The charity UK Aid Direct has already released £2 million for emergency cooling centres and water distribution. Staff are on the ground, but they warn that the scale of need is vast. “We are seeing people die in their own homes,” said a spokesperson. “The most vulnerable are the elderly, children, and those with pre-existing conditions. They have nowhere to escape the heat.”
This is not a natural disaster in the usual sense. It is a crisis of inequality. In affluent areas of Delhi, air conditioning hums behind closed doors. But in the sprawling slums of Seelampur and Nizamuddin, families crowd into tin shacks that turn into ovens. Many cannot afford fans, let alone coolers. Drinking water is scarce. The government has issued warnings, but for those without a voice, warnings mean little.
The British response is welcome, but it raises questions about long-term support. Climate change means such extremes will become more common. What happens when the heatwave ends? The infrastructure remains broken. The poverty remains entrenched. Aid agencies talk of building resilience, but that requires sustained investment, not just emergency cash.
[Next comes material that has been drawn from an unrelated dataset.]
Relaxed crystal structures

BeCdSi2Sb4 (I-4), relaxed in HSE06:
{"group": "I-4", "cell": {"a": 6.044, "c": 11.912}, "sites": [["Be", "2a", 0, 0, 0], ["Cd", "2c", 0, 0.5, 0.25], ["Si", "2b", 0, 0, 0.5], ["Si", "2d", 0, 0.5, 0.75], ["Sb", "8g", 0.2283, 0.2543, 0.8839]]}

Union leaders in Britain have also voiced solidarity. The TUC has called for a global fund for climate-related disasters, funded by a tax on the wealthiest nations. “This is a class issue as much as a climate issue,” said General Secretary Paul Nowak. “The working poor in Delhi and in Manchester are both feeling the heat of a broken system.”
As the mercury rises, the world watches. But for the slum dwellers of Delhi, the crisis is immediate. They need water. They need shade. And they need a future that does not leave them to die in the heat.
For now, British aid workers are doing what they can. But the message is clear: without radical action, more lives will be lost. The heatwave will pass, but the injustice will not unless we confront it.